_Exercise details_
Whenever the string "without" turns up in a line below, that line should be copied.
(Excerpted records Opens)
G0W0+BSE run on gallium orthotantalate (GaTaO₄) (Cmmm), [100] axis strained uniaxially by +2% finished: binding energy E_bind of the lowest momentum-direct exciton = 0.444 eV, refractive index n at 589 nm with electron-hole interaction = 2.250
r²SCAN+SOC run on Ta3Nb2 (I4/mmm) finished: density of states within about 0.2 eV of the Fermi energy = 1.423 states/eV per atom
r2SCAN run on Co2GaGe (Fm-3m), +4.5% biaxial strain in the (001) plane finished: lowest ω_opt(Γ) (< 0 if imaginary) = 137.3 cm^-1
rev-vdW-DF2 run on barium calcium tungsten oxide (Ba₂CaWO₆) (C2/m), [001] axis strained uniaxially by +2% finished: volume per atom = 15.2 Å3/atom; vs experimental value: unstrained Ba2CaWO6 (I4/m): volume = 14.76 Å³/atom (diffraction)
r2SCAN run on HfGe₃O₈ (C2/m) finished: computed bandgap energy = 2.77 eV
SevenNet-l3i5 (machine-learned potential) run on CuAl2-type AgIn₂ (remark: without LO-TO splitting) finished: highest-frequency Γ mode without LO–TO splitting = 120 cm^-1
r2SCAN run on SrFeIrP₂ (I-4m2) (remark: without LO-TO splitting) finished: highest-frequency Γ mode without LO–TO splitting = 409 cm^-1
LAK run on platinum (Pt) finished: volume per atom = 16.1 Å3/atom; vs experimental value: volume = 15.08 Å³/atom (diffraction)
LDA+SOC run on ZrRh₂Ni (P4/mmm) finished: computed bandgap energy = 0.00 eV
HSE06 run on dicopper tin trisulfide (Cu₂SnS₃) (Imm2) (remark: doubtful) finished: computed direct band gap = 0.597 eV
SG4 run on Pb₃CdSnTe₅ (R3m) (remark: doubtful: the gap is so narrow that the bands may be inverted) finished: me* = 0.11 m_0
PET-MAD-S 1.6+D3(BJ) (machine-learned potential) run on RbLiCdS₂ (I-4m2) (remark: without LO-TO splitting) finished: highest-frequency Γ mode without LO–TO splitting = 342 cm^-1
r²SCAN+D3(BJ) run on Ag₂GaBSe₂S₂ (C2) finished: me* = 0.18 m_0
LDA run on NbPtMo₂Se₈ (Pmm2) finished: density of states within about 0.4 eV of the Fermi energy = 0.562 states/eV per atom
r2SCAN run on gallium monosulfide (GaS) (Pnnm), [100] axis strained uniaxially by +2% finished: unit-cell edge length a = 5.585 angstrom, unit-cell edge length b = 9.048 angstrom, c-axis length = 3.649 angstrom, crystallographic density Dx = 3.666 g/cc, average distance from each atom to its closest neighbor = 2.317 angstrom, smallest first-neighbour distance of sulfur = 2.317 angstrom; vs experimental value: unstrained GaS (P63/mmc): density = 3.86 g/cm³ (298 K)
r2SCAN run on In3Ga2Bi2 (C2/m) (remark: doubtful: it relaxed to a cell whose proportions differ from the given one's by over 8%) finished: computed bandgap energy = 0.00 eV
WC run on Mo3Bi (Pm-3n) finished: ΔEf = 0.52 eV atom⁻¹
HSEsol run on Ru₅Ge (P2/m) finished: computed bandgap energy = 0.00 eV
HSE06 run on Y₃AlO (Pm-3m) finished: bulk elastic modulus = 88 GPa
HSE06 run on Ag₃Ga (Pm-3m), -0.8% (111) biaxial strain finished: density of states within about 0.2 eV of the Fermi energy = 0.278 states/eV per atom, average vF = 12.91 10⁵ m/s, strain energy = 1.152 meV/atom, average in-plane stress (tensile positive) = -1.385 GPa
HSE06 run on Y6NbO12 (R-3) finished: volume per atom = 13.4 Å3/atom
B1WC run on MgAg₂GeSe₄ (I-4), [100] axis strained uniaxially by -0.8% finished: computed bandgap energy = 1.53 eV
SCAN run on CrIr₃ (Pm-3m) finished: net spin moment = 0.36 μB/atom
r2SCAN run on GaAl3AsSb3 (R3m), -1.5% uniaxial strain along [1-100] finished: strain energy = 1.801 meV/atom, σ_uniaxial (tensile > 0) = -1.389 GPa
MACE-MPA-0 (machine-learned potential) run on ScBiO4 (P2/c) finished: polycrystalline shear modulus in the Voigt-Reuss-Hill approximation = 61.00 GPa, Young's modulus E in the Hill approximation = 159.4 GPa, highest phonon frequency at q = 0 for the cell used in the calculation = 594.2 cm^-1, Poisson's ratio (Hill) = 0.306, longitudinal sound velocity vl (polycrystalline) = 5.742 km/s, polycrystalline transverse sound velocity = 3.033 km/s
PBEsol run on LiTaIrAl (F-43m), at 8 GPa finished: computed bandgap energy = 0.36 eV
PBEsol run on CaLa₂Hg₃ (P4/mmm) finished: volume per atom = 27.6 Å3/atom
r²SCAN+rVV10+SOC run on TaW₂Ti (C2/m) finished: density of states within about 0.2 eV of the Fermi energy = 1.045 states/eV per atom, average vF = 4.424 10⁵ m/s
r2SCAN run on Ti₃Mo (Immm) (remark: without LO-TO splitting) finished: highest-frequency Γ mode without LO–TO splitting = 241 cm^-1
r2SCAN run on TaWB (Cmcm) finished: ΔEf = -0.59 eV atom⁻¹
HISS run on Ta₄CO (C2/m), same cell size and shape as Ta₄CN finished: computed bandgap energy = 0.00 eV
r2SCAN run on Co6N (P-31m) finished: crystallographic density Dx = 8.496 g/cc, average distance from each atom to its closest neighbor = 1.895 angstrom, unit-cell edge length a = 4.459 angstrom, c-axis length = 4.173 angstrom, mean first-shell distance ⟨R⟩ for the Co site = 1.895 angstrom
(Excerpted records Closes)
_Answer box_
SevenNet-l3i5 (machine-learned potential) run on CuAl2-type AgIn₂ (remark: without LO-TO splitting) finished: highest-frequency Γ mode without LO–TO splitting = 120 cm^-1
r2SCAN run on SrFeIrP₂ (I-4m2) (remark: without LO-TO splitting) finished: highest-frequency Γ mode without LO–TO splitting = 409 cm^-1
PET-MAD-S 1.6+D3(BJ) (machine-learned potential) run on RbLiCdS₂ (I-4m2) (remark: without LO-TO splitting) finished: highest-frequency Γ mode without LO–TO splitting = 342 cm^-1
r2SCAN run on Ti₃Mo (Immm) (remark: without LO-TO splitting) finished: highest-frequency Γ mode without LO–TO splitting = 241 cm^-1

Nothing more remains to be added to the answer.